EXACTLY. And my fellow Canadians, don’t think we’re that different from our American neighbours.
Reminiscent of John F. Kennedy’s famous line, “Ask not what your country can do for you; ask what you can do for your country,” President Obama said the following in his speech to the Democratic National Convention this past September:
But we also believe in something called citizenship, a word at the very heart of our founding, a word at the very essence of our democracy, the idea that this country only works when we accept certain obligations to one another and to future generations. . .We, the people recognize that we have responsibilities as well as rights; that our destinies are bound together; that a freedom which asks only, what’s in it for me, a freedom without a commitment to others, a freedom without love or charity or duty or patriotism, is unworthy of our founding ideals, and those who died in their defense. As citizens, we understand that America is not about what can be done for us.

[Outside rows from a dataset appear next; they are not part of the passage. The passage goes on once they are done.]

First-principles data

Within rSCAN, AlSe (space group Fm-3m) is found to have a density of states within about 0.4 eV of the Fermi level of 0.389 states/eV per atom.
Within PBEsol, CaIrPtSiGe (space group P2_1/m, monoclinic) (2/2 superlattice) is found to have a density of states within about 0.4 eV of the Fermi level of 0.360 states/eV per atom.
ZrTaSiGe3 (space group Pmm2, orthorhombic) (1/1 superlattice) was studied in r2SCAN, where its density of states within about 0.4 eV of the Fermi level equals 0.456 states/eV per atom.
Sn4S5Se2Te (space group P3m1, trigonal) was studied in vdW-DF-cx, where its density of states within about 0.4 eV of the Fermi level equals 0.157 states/eV per atom.
Within HSE06, β-Sn (space group I41/amd) is found to have a density of states within about 0.4 eV of the Fermi level of 0.414 states/eV per atom.
NbCrN (space group P4/nmm) was studied in TPSS, where its density of states within about 0.4 eV of the Fermi level equals 0.383 states/eV per atom.
PtAg5 (space group P4/mmm, tetragonal) was studied in rSCAN, where its density of states within about 0.4 eV of the Fermi level equals 0.330 states/eV per atom.
Within HSE06, UCuSn (space group P6_3/mmc, hexagonal) is found to have a density of states within about 0.4 eV of the Fermi level of 0.502 states/eV per atom, a spin polarisation near the Fermi level of 13.46 % and a largest spin moment on one atom of 2.403 μB.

Q: What does DFT (r2SCAN) give for the Σ3 (110) twist grain boundary in fcc Cu (remark: this method missed its lab check; a lower structure may exist)?
A: The specific grain boundary energy is 0.793 J m-2 and the excess volume per unit area is 0.10 Å.

Q: What does DFT (PBEsol) give for the Σ3 (77-2)/(1 1 10) [1-10] asymmetric tilt GB in bcc Mo (remark: the same calculation in r2SCAN missed its lab check)?
A: The interfacial energy of the grain boundary is 1.499 J m-2.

DFT results

| formula | symmetry | case | functional | result |
|---|---|---|---|---|
| Y3Sn7 | #65 | - | HSE06 hybrid DFT | DOS near EF (about ±0.4 eV) 0.343 states/eV per atom |
| Ag2CuInS4 | I-4 | - | DFT (PBEsol) | DOS near EF (about ±0.4 eV) 0.601 states/eV per atom |
| Pt4CoCuAl6 | I4/mmm | - | DFT (PBEsol) | DOS near EF (about ±0.4 eV) 0.358 states/eV per atom; highest Gamma-point phonon wavenumber of the calculated cell 358.9 cm^-1 |
| W2IrPt | #123 | neutral antisite platinum on the tungsten sublattice (Pt_{W}), 36-atom supercell | r2SCAN meta-GGA | DOS near EF (about ±0.4 eV) 0.620 states/eV per atom |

Simulation summary

| formula | method | formation energy per atom [eV/atom] | experiment |
|---|---|---|---|
| tetragonal Pt₂Si | r²SCAN | -0.77 | formation enthalpy = -190 kJ/mol (298.15 K, calorimetry) |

I love that phrase, “our destinies are bound together.”
When I watched ‘Inside Job,’ the story of the 2008 global economic crisis, I was struck by what one of the commentators said. I can’t remember the exact words, so I can’t really paraphrase it, but it was similar to this: “Our most affluent citizens now have less to gain from cooperation with the rest of us than they once had.”
I’m not about to start bashing the affluent for their lack of citizenship, which I think is what the above quote was getting at, because none of us are terribly good citizens anymore (according to me).
So what does citizenship entail? In my opinion, it’s a lot more than what comes with your passport. And that’s what I’m going to explore on Tuesdays (at least that’s my goal) throughout the coming weeks.